My go-to veggie burger recipe was given to me by my vegetarian college roommate in the early 1990s. Back then, the recipe called for mashed chickpeas, cooked rice, chopped onions, tomato paste and seasonings. Tasty, but crumbly. In more recent years, I began adding panko breadcrumbs and the burger became flippable. Now, I knead the panko breadcrumbs by hand into a dough with the other ingredients. It creates a firm, but still tender veggie burger that develops a nice crispy outside when pan fried.

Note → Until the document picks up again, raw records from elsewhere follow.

Compound; Symmetry; Functional; Result
YVIr2Sb2; Pmn21; r2SCAN; "mean atoms-in-molecules (AIM) charge on Y 1.69 e; mean atoms-in-molecules (AIM) charge on V 1.27 e; mean atoms-in-molecules (AIM) charge on Ir -1.50 e; mean atoms-in-molecules (AIM) charge on Sb 0.02 e"
La4Ag2InAl intermetallic; #166; r2SCAN; "mean atoms-in-molecules (AIM) charge on La 1.25 e; mean atoms-in-molecules (AIM) charge on Ag -1.06 e; mean atoms-in-molecules (AIM) charge on In -1.41 e; mean atoms-in-molecules (AIM) charge on Al -1.45 e"
barium nickel sulfide (BaNi2S3); #63; r2SCAN; "mean atoms-in-molecules (AIM) charge on Ba 1.54 e; mean atoms-in-molecules (AIM) charge on Ni 0.58 e; mean atoms-in-molecules (AIM) charge on S -0.90 e"
strontium zinc antimonide (SrZn2Sb2); #62; r2SCAN+rVV10; "mean atoms-in-molecules (AIM) charge on Sr 1.45 e; mean atoms-in-molecules (AIM) charge on Zn 0.26 e; mean atoms-in-molecules (AIM) charge on Sb -0.98 e"
nickel aluminum silicide (Ni9AlSi2); #123; r2SCAN; "mean atoms-in-molecules (AIM) charge on Ni -0.33 e; mean atoms-in-molecules (AIM) charge on Al 2.06 e; mean atoms-in-molecules (AIM) charge on Si 0.46 e"
FeRhPtZn intermetallic; #216; r2SCAN; "mean atoms-in-molecules (AIM) charge on Fe 0.84 e; mean atoms-in-molecules (AIM) charge on Rh -0.44 e; mean atoms-in-molecules (AIM) charge on Pt -0.94 e; mean atoms-in-molecules (AIM) charge on Zn 0.54 e"
La6AgZn3; P21/m; r2SCAN; "mean atoms-in-molecules (AIM) charge on La 0.85 e; mean atoms-in-molecules (AIM) charge on Ag -1.41 e; mean atoms-in-molecules (AIM) charge on Zn -1.23 e"
La2Co3CuGe4; P-4m2; r2SCAN; "mean atoms-in-molecules (AIM) charge on La 1.52 e; mean atoms-in-molecules (AIM) charge on Co -0.33 e; mean atoms-in-molecules (AIM) charge on Cu -0.21 e; mean atoms-in-molecules (AIM) charge on Ge -0.46 e"
cesium copper tantalum selenide (CsCu2TaSe4); #40; r2SCAN+rVV10; "mean atoms-in-molecules (AIM) charge on Cs 0.82 e; mean atoms-in-molecules (AIM) charge on Cu 0.34 e; mean atoms-in-molecules (AIM) charge on Ta 1.72 e; mean atoms-in-molecules (AIM) charge on Se -0.81 e"
neodymium tungsten carbide (Nd2WC2); #136; r2SCAN; "mean atoms-in-molecules (AIM) charge on Nd 1.32 e; mean atoms-in-molecules (AIM) charge on W 0.88 e; mean atoms-in-molecules (AIM) charge on C -1.77 e"
gold titanium sulfide (AuTiS2); #166; r2SCAN; "mean atoms-in-molecules (AIM) charge on Au 0.17 e; mean atoms-in-molecules (AIM) charge on Ti 1.73 e; mean atoms-in-molecules (AIM) charge on S -0.95 e"
BaZnSn3; I4mm; r2SCAN; "mean atoms-in-molecules (AIM) charge on Ba 1.28 e; mean atoms-in-molecules (AIM) charge on Zn -0.11 e; mean atoms-in-molecules (AIM) charge on Sn -0.39 e"
Dy(SeO3)Cl; #62; r2SCAN; "mean atoms-in-molecules (AIM) charge on Dy 2.26 e; mean atoms-in-molecules (AIM) charge on Se 2.14 e; mean atoms-in-molecules (AIM) charge on Cl -0.77 e; mean atoms-in-molecules (AIM) charge on O -1.21 e"
thallium magnesium tin chloride (Tl2MgSnCl6); #14; r2SCAN+rVV10; "mean atoms-in-molecules (AIM) charge on Tl 0.77 e; mean atoms-in-molecules (AIM) charge on Mg 1.74 e; mean atoms-in-molecules (AIM) charge on Sn 1.37 e; mean atoms-in-molecules (AIM) charge on Cl -0.77 e"
strontium titanium molybdenum oxide (Sr2TiMoO6); #47; r2SCAN+U; "mean atoms-in-molecules (AIM) charge on Sr 1.64 e; mean atoms-in-molecules (AIM) charge on Ti 2.36 e; mean atoms-in-molecules (AIM) charge on Mo 2.34 e; mean atoms-in-molecules (AIM) charge on O -1.33 e"
strontium cerium osmium oxide (Sr2CeOsO6); #14; r2SCAN; "mean atoms-in-molecules (AIM) charge on Sr 1.62 e; mean atoms-in-molecules (AIM) charge on Ce 2.23 e; mean atoms-in-molecules (AIM) charge on Os 2.09 e; mean atoms-in-molecules (AIM) charge on O -1.26 e"
Ba5In4Po4S7; #44; r2SCAN+rVV10; "mean atoms-in-molecules (AIM) charge on Ba 1.48 e; mean atoms-in-molecules (AIM) charge on In 0.97 e; mean atoms-in-molecules (AIM) charge on Po -0.71 e; mean atoms-in-molecules (AIM) charge on S -1.21 e"
Tl4HgI6; P4/mnc; r2SCAN+rVV10; "mean atoms-in-molecules (AIM) charge on Tl 0.61 e; mean atoms-in-molecules (AIM) charge on Hg 0.46 e; mean atoms-in-molecules (AIM) charge on I -0.48 e"
Zr2NiSi3; Fmmm; r2SCAN; "mean atoms-in-molecules (AIM) charge on Zr 1.58 e; mean atoms-in-molecules (AIM) charge on Ni -1.30 e; mean atoms-in-molecules (AIM) charge on Si -0.62 e"
MgPt2In2 intermetallic; #59; r2SCAN; "mean atoms-in-molecules (AIM) charge on Mg 1.62 e; mean atoms-in-molecules (AIM) charge on Pt -1.46 e; mean atoms-in-molecules (AIM) charge on In 0.65 e"
Fr2SiO2(OH)2; #2; r2SCAN; "mean atoms-in-molecules (AIM) charge on Fr 0.88 e; mean atoms-in-molecules (AIM) charge on H 0.63 e; mean atoms-in-molecules (AIM) charge on Si 3.29 e; mean atoms-in-molecules (AIM) charge on O -1.58 e"
Th5GeSe4; Immm; r2SCAN+rVV10; "mean atoms-in-molecules (AIM) charge on Th 1.70 e; mean atoms-in-molecules (AIM) charge on Ge -1.98 e; mean atoms-in-molecules (AIM) charge on Se -1.63 e"
strontium manganese iron carbide (SrMnFeC2); #119; r2SCAN; "mean atoms-in-molecules (AIM) charge on Sr 1.38 e; mean atoms-in-molecules (AIM) charge on Mn 0.93 e; mean atoms-in-molecules (AIM) charge on Fe 0.60 e; mean atoms-in-molecules (AIM) charge on C -1.46 e"
Np2AsON; #156; r2SCAN; "mean atoms-in-molecules (AIM) charge on Np 2.04 e; mean atoms-in-molecules (AIM) charge on As -1.26 e; mean atoms-in-molecules (AIM) charge on O -1.28 e; mean atoms-in-molecules (AIM) charge on N -1.54 e"
Ba2RhGa intermetallic; #160; r2SCAN+rVV10; "mean atoms-in-molecules (AIM) charge on Ba 0.78 e; mean atoms-in-molecules (AIM) charge on Rh -1.31 e; mean atoms-in-molecules (AIM) charge on Ga -0.25 e"
strontium nickel antimonide (Sr3Ni2Sb4); #12; r2SCAN+rVV10; "mean atoms-in-molecules (AIM) charge on Sr 1.40 e; mean atoms-in-molecules (AIM) charge on Ni -0.51 e; mean atoms-in-molecules (AIM) charge on Sb -0.80 e"
thallium silver neptunium sulfide (Tl2AgNp3S8); #8; r2SCAN+rVV10; "mean atoms-in-molecules (AIM) charge on Tl 0.66 e; mean atoms-in-molecules (AIM) charge on Ag 0.55 e; mean atoms-in-molecules (AIM) charge on Np 2.03 e; mean atoms-in-molecules (AIM) charge on S -0.99 e"
magnesium germanide (Mg2Ge); #129; r2SCAN; "mean atoms-in-molecules (AIM) charge on Mg 1.52 e; mean atoms-in-molecules (AIM) charge on Ge -3.05 e"
zirconium nickel aluminum carbide (Zr3NiAl2C); #227; r2SCAN; "mean atoms-in-molecules (AIM) charge on Zr 1.45 e; mean atoms-in-molecules (AIM) charge on Ni -2.39 e; mean atoms-in-molecules (AIM) charge on Al 0.16 e; mean atoms-in-molecules (AIM) charge on C -2.27 e"
Zr2Pt9Ga intermetallic; #123; r2SCAN; "mean atoms-in-molecules (AIM) charge on Zr 1.96 e; mean atoms-in-molecules (AIM) charge on Pt -0.54 e; mean atoms-in-molecules (AIM) charge on Ga 0.95 e"
C12H8P8; #2; r2SCAN+rVV10; "mean atoms-in-molecules (AIM) charge on C -0.22 e; mean atoms-in-molecules (AIM) charge on H 0.07 e; mean atoms-in-molecules (AIM) charge on P 0.27 e"
C36 HfFe2; P63/mmc; r2SCAN; "mean atoms-in-molecules (AIM) charge on Hf 1.30 e; mean atoms-in-molecules (AIM) charge on Fe -0.65 e"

You can use the same mixture to make a veggie dog. Photo by Avery Yale Kamila

By adding the breadcrumbs, I can make up to 5-inch diameter patties and flip them without a problem. I’ve also made other shapes, including sliders and veggie dogs. I get the firmest patties if I refrigerate the veggie burger mix overnight. However, I’m not always that organized and know from experience that the mixture works fine when formed into patties and cooked right away. The veggie burgers will keep in the refrigerator for up to a week, and they can also be formed, stacked with parchment paper between the patties, covered, and frozen for later use.

However you enjoy them, these veggie burgers make a hearty, comforting meal.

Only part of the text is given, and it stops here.